Description
Currently, Cholesky will fail on PSD but not PD matrices, because it calls ?pptrf
.
use ndarray::{array, Array, Axis};
use ndarray_linalg::cholesky::*;
fn main() -> Result<(), Box<dyn std::error::Error>> {
let x1 = array![1., 2., 3., 4., 7.];
let x2 = array![-1., 2., 3., 5., 8.];
let x3 = array![1., -2., 3., 6., 9.];
let x4 = &x1 * 1. + &x2 * 2. - &x3 * 3.;
let xs = [x1, x2, x3, x4];
let xs = xs
.iter()
.map(|x| x.view().insert_axis(Axis(1)))
.collect::<Vec<_>>();
let X = ndarray::stack(Axis(1), &xs)?;
println!("{:?}", X);
let XTX = X.t().dot(&X);
println!("{:?}", XTX);
let chol = XTX.factorizec(UPLO::Lower)?; // Error: Lapack { return_code: 4 }
Ok(())
}
However, if we allow pivoting, then we can return a cholesky factor U
, pivot matrix P
such that P U^T U P^T = A
for an input matrix A
that's merely PSD (this also returns the rank r
).
It would be nice if ndarray-linalg could also provide this pivoted version, e.g., as shown here in python:
from scipy.linalg.lapack import dpstrf
import numpy as np
xt = np.array([
[1, 2, 3, 4, 7],
[-1, 2, 3, 5, 8],
[1, -2, 3, 6, 9]]).astype(float)
x = np.insert(xt, len(xt), xt[0] + 2 * xt[1] - 3 * xt[2], axis=0).T
xtx = x.T.dot(x)
U, P, rank, info = dpstrf(xtx)
assert info > 0
assert rank == 3
P -= 1
U = np.triu(U)
invP = np.empty_like(P)
invP[P] = np.arange(len(P), dtype=int)
print(np.linalg.norm(U.T.dot(U)[np.ix_(invP, invP)] - xtx, ord='fro')) # row indexing inverts permutations
# 3.552713678800501e-14
An interesting design question would be what the interface should be.
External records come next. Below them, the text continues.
Si -15.009 1.529 29.363
Sc -9.848 1.749 29.44
Si -0.942 5.114 29.557
Si -7.129 1.729 29.735
Si -8.996 4.66 29.714
Sc -12.958 1.789 31.07
Sc -5.039 1.942 31.197
Sc -10.984 4.626 31.289
Sc -3.092 4.758 31.343
Sc -0.271 3.252 31.571
Sc -8.037 3.237 31.808
Sc -8.067 0.428 31.896
Sc -0.145 0.48 31.916
Si -13.474 4.568 32.114
Si -5.642 4.658 32.121
Si -10.474 1.845 32.187
Si -2.59 1.911 32.186
Si -14.3 1.974 33.63
Si -6.489 1.876 33.677
Si -9.581 4.641 33.714
Si -1.736 4.629 33.691
Sc -11.988 0.456 34.044
Sc -4.122 0.483 34.05
Sc -11.918 3.251 34.122
Sc -4.133 3.281 34.1
Sc -8.981 1.862 34.704
Sc -1.179 1.862 34.704
Sc -14.884 4.66 34.703
Sc -7.081 4.66 34.703
Sc -13.952 1.861 36.376
Si -11.106 1.86 36.376
Sc -6.149 1.861 36.376
Si -3.303 1.86 36.376
Si -12.761 4.674 36.375
Sc -9.914 4.663 36.374
Si -4.958 4.674 36.375
Sc -2.111 4.663 36.374
Sc -9.002 1.864 38.039
Sc -1.199 1.864 38.039
Sc -14.864 4.663 38.039
Sc -7.061 4.663 38.039
Sc -11.935 0.467 38.672
Sc -4.132 0.467 38.672
Sc -11.931 3.265 38.666
Sc -4.128 3.265 38.666
Si -14.312 1.869 39.038
Si -6.51 1.869 39.038
Si -9.554 4.666 39.037
Si -1.751 4.666 39.037
Si -10.429 1.863 40.706
Si -2.627 1.863 40.706
Si -13.436 4.661 40.705
Si -5.633 4.661 40.705
Sc -8.031 0.467 40.88
Sc -0.228 0.467 40.88
Sc -8.035 3.266 40.883
Sc -0.232 3.266 40.883
Sc -12.994 1.871 41.418
Sc -5.191 1.871 41.418
Sc -10.873 4.666 41.418
Sc -3.07 4.666 41.418

The strained slab of P63/mcm Sc5Si3(10-10) alone (40 Sc and 24 Si atoms), relaxed in r2SCAN+rVV10:
64
Lattice="0 5.5981 0 -15.6056 0 0 0 0 25.6" pbc="T T F"
Sc -9.665 1.891 6.79
Sc -1.865 1.881 6.791
Sc -14.171 4.67 6.789
Sc -6.366 4.662 6.791
Si -14.826 1.882 6.912
Si -7.021 1.86 6.914
Si -9.013 4.692 6.915
Si -1.209 4.675 6.919
Sc -12.916 1.881 8.64
Sc -5.111 1.879 8.639
Sc -10.924 4.678 8.64
Sc -3.12 4.674 8.642
Sc -8.019 3.276 9.147
Sc -8.016 0.479 9.186
Sc -0.212 0.479 9.164
Sc -0.219 3.278 9.177
Si -10.417 1.884 9.447
Si -13.423 4.677 9.448
Si -5.62 4.668 9.448
Si -2.613 1.874 9.45
Si -14.3 1.875 11.057
Si -6.497 1.892 11.056
Si -9.54 4.667 11.056
Si -1.737 4.686 11.057
Sc -11.915 0.481 11.435
Sc -4.128 0.479 11.432
Sc -11.924 3.277 11.445
Sc -4.107 3.279 11.448
Sc -8.968 1.877 12.067
Sc -1.166 1.877 12.067
Sc -14.871 4.675 12.066
Sc -7.068 4.675 12.066
Sc -13.939 1.876 13.739
Si -11.093 1.874 13.739
Sc -6.136 1.876 13.739
Si -3.29 1.874 13.739
Si -12.748 4.688 13.738
Sc -9.901 4.678 13.737
Si -4.945 4.688 13.738
Sc -2.098 4.678 13.737
Sc -8.989 1.879 15.401
Sc -1.186 1.879 15.401
Sc -14.851 4.677 15.401
Sc -7.048 4.677 15.401
Sc -11.922 0.481 16.035
Sc -4.119 0.481 16.035
Sc -11.918 3.28 16.029
Sc -4.115 3.28 16.029
Si -14.299 1.883 16.401
Si -6.497 1.883 16.401
Si -9.541 4.681 16.4
Si -1.738 4.681 16.4
Si -10.416 1.878 18.068
Si -2.614 1.878 18.068
Si -13.423 4.675 18.068
Si -5.62 4.675 18.068
Sc -8.018 0.481 18.243
Sc -0.215 0.481 18.243
Sc -8.022 3.28 18.245
Sc -0.219 3.28 18.245
Sc -12.981 1.885 18.78
Sc -5.178 1.885 18.78
Sc -10.86 4.681 18.781
Sc -3.057 4.681 18.781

Clearly this routine should return the factor, pivot, and rank in some form. But it'd be nice if I could take my pivoted Cholesky output, truncate U
to its leading principal minor of order r
, and initialize a CholeskyFactorized
struct directly, so that I can just re-use existing methods for solving the reduced subsystem.